The administration has issued three waivers in the last year, two to build in parts of California and one in part of New Mexico. President George W. Bush's administration issued the previous five waivers, allowing the government to quickly extend barriers to about one-third of the border.
In California, the government began replacing barriers on a 14-mile stretch in San Diego and a 2-mile stretch of Calexico. The waivers also cleared the way for it to build eight prototypes in San Diego to guide future designs.
Trump is seeking $25 billion over 10 years for the border wall and other border security technology and has held out the possibility of a government shutdown if Congress doesn't fund one of his signature campaign pledges. The administration received $1.6 billion this year and has requested the same amount in next year's budget, largely to build in Texas' Rio Grande Valley.

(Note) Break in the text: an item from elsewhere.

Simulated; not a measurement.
{"material": "amorphous Mg₀.₆La₀.₄O₁.₂ on GaN", "family": "amorphous insulators on GaN and silicon carbide", "design": {"channel": "GaN", "host": "Mg", "guest": "La", "share": 0.4, "nitrogen": 0}, "what": "one periodic stack of amorphous Mg₀.₆La₀.₄O₁.₂ and GaN(0001), with two interfaces", "formula": "Ga120La20Mg30H18N120O69", "method": "Quenched from the melt with the learned potential PET-MAD, and partly relaxed in r²SCAN with the channel's inner planes held. The barriers use this stack's line-up, HSE06 edges for the channel, and dielectric-dependent PBE0 edges for the vibrating glass. The channel is two mirrored halves, whose backs are capped with hydrogen and face each other across a gap.", "check_against_measurements": {"summary": "Barriers for holes were compared with 18 photoemission values from three groups, mostly of simple oxides on GaN. A change of insulator within one group's values was 0.63 eV off, against 1.03 eV for predicting no change, but among the metal oxides alone it was hardly better than predicting no change. Barriers for electrons failed the same check (1.6 eV off, no better than no change), and oxynitrides, the interface's own dipole and the other properties are unchecked.", "properties": {"barrier for holes": {"bar": "missed, with an error in a change of 0.63 eV, where 0.5 was allowed and predicting no change gives 1.03", "least_change_taken_as_resolved": "0.65 eV"}}, "failed": {"barrier for electrons": "an error in a change of 1.63 eV, against a bar of 0.50 and 1.60 for predicting no change"}}, "known_limit": "Against 12 measured cases on GaN and SiC, ten of this method's conduction edges were within about 0.8 eV, as often high as low. MgO's was about 3 eV too low, and that of an oxide of Al and Ti 1.5 eV too high. So a change in the barrier for electrons between insulators was no better than predicting none.", "caveats": ["By our own rule, a cell is partly crystallised if its cations' strongest Bragg peak is over half a perfect crystal's. Glassy ones have 0.15 to 0.4 of it, and some lie between.", "The hybrid's gaps of these glasses can miss those of real films by about 2 eV either way. Silica's is 9.9 eV against a measured 8.9 (Afanas'ev and Stesmans, 2000), and MgO's barriers on GaN are 2.3 eV for holes and 0.1 for electrons, against a measured 1.2 and 2.8 (Supardan and colleagues, 2019)."], "why_null": "On GaN, this method put the conduction edge about 3 eV too low for MgO, and 1.5 eV too high for an oxide of Al and Ti, so it gives no barrier for electrons for insulators like those.", "against_photoemission": "This very pair wasn't compared. In the check's MgO on GaN, the insulator's conduction edge over the channel's valence edge is 2.91 eV below one group's measured value, and the barrier for holes is 1.12 eV above one group's measured value. This design may miss by another amount.", "quench_ps": 13.8, "partly_crystallised": false, "strongest_bragg_peak_of_the_cations": 0.191, "barriers_ev": {"electrons": null, "holes": 0.87}, "r2scan_gap_at_one_k_point_ev": 2.229, "largest_force_left_ev_angstrom": 0.309, "structure_from_learned_potential": {"lattice_angstrom": [[9.567, 5.524, 0.0], [-9.567, 5.524, 0.0], [0.0, 0.0, 46.804]], "sites_fractional": [["Ga", 0.9851, 0.4916, 0.602], ["Ga", 0.1634, 0.8315, 0.5915], ["Ga", 0.0018, 0.0028, 0.6001], ["Ga", 0.1658, 0.3372, 0.6007], ["Ga", 0.3388, 0.6671, 0.6004], ["Ga", 0.3297, 0.166, 0.5993], ["Ga", 0.4992, 0.5012, 0.6002], ["Ga", 0.667, 0.8312, 0.598], ["Ga", 0.4963, 0.9965, 0.5991], ["Ga", 0.6608, 0.3296, 0.6013], ["Ga", 0.8295, 0.6645, 0.5987], ["Ga", 0.829, 0.1669, 0.5996], ["N", 0.1622, 0.6613, 0.5885], ["N", 0.3309, 0.999, 0.5851], ["N", 0.1653, 0.1693, 0.586], ["N", 0.3312, 0.4996, 0.5858], ["N", 0.4996, 0.8325, 0.5853], ["N", 0.4971, 0.3325, 0.5862], ["N", 0.6644, 0.6649, 0.5849], ["N", 0.834, 0.0015, 0.5857], ["N", 0.6628, 0.1656, 0.5858], ["N", 0.8267, 0.4963, 0.5858], ["N", 0.9976, 0.8343, 0.5852], ["N", 0.9972, 0.334, 0.5867], ["Ga", 0.1661, 0.6632, 0.544], ["Ga", 0.3353, 0.0022, 0.5429], ["Ga", 0.1665, 0.1674, 0.5443], ["Ga", 0.3333, 0.4994, 0.5443], ["Ga", 0.5001, 0.8332, 0.5438], ["Ga", 0.5006, 0.334, 0.5445], ["Ga", 0.6657, 0.666, 0.5436], ["Ga", 0.8334, 0.0006, 0.5441], ["Ga", 0.6668, 0.1674, 0.5442], ["Ga", 0.8322, 0.4988, 0.5443], ["Ga", 0.9976, 0.8337, 0.5429], ["Ga", 0.9998, 0.3332, 0.5446], ["N", 0.0, 0.5, 0.5303], ["N", 0.1667, 0.8333, 0.5303], ["N", 0.0, 0.0, 0.5303], ["N", 0.1667, 0.3333, 0.5303], ["N", 0.3333, 0.6667, 0.5303], ["N", 0.3333, 0.1667, 0.5303], ["N", 0.5, 0.5, 0.5303], ["N", 0.6667, 0.8333, 0.5303], ["N", 0.5, 0.0, 0.5303], ["N", 0.6667, 0.3333, 0.5303], ["N", 0.8333, 0.6667, 0.5303], ["N", 0.8333, 0.1667, 0.5303], ["Ga", 0.0, 0.5, 0.4885], ["Ga", 0.1667, 0.8333, 0.4885], ["Ga", 0.0, 0.0, 0.4885], ["Ga", 0.1667, 0.3333, 0.4885], ["Ga", 0.3333, 0.6667, 0.4885], ["Ga", 0.3333, 0.1667, 0.4885], ["Ga", 0.5, 0.5, 0.4885], ["Ga", 0.6667, 0.8333, 0.4885], ["Ga", 0.5, 0.0, 0.4885],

Legal challenges to border barriers have failed over the years amid national security concerns. The Congressional Research Service said in a report last year for members of Congress that it saw no legal impediments to construction if deemed appropriate for controlling the border.
Curiel mentioned his Indiana roots in his 101-page ruling on the wall when he cited another native of the state, U.S. Supreme Court Chief Justice John Roberts, who wrote in another case that courts should not make policy judgments.
"The court cannot and does not consider whether the underlying decisions to construct border barriers are politically wise or prudent," Curiel wrote.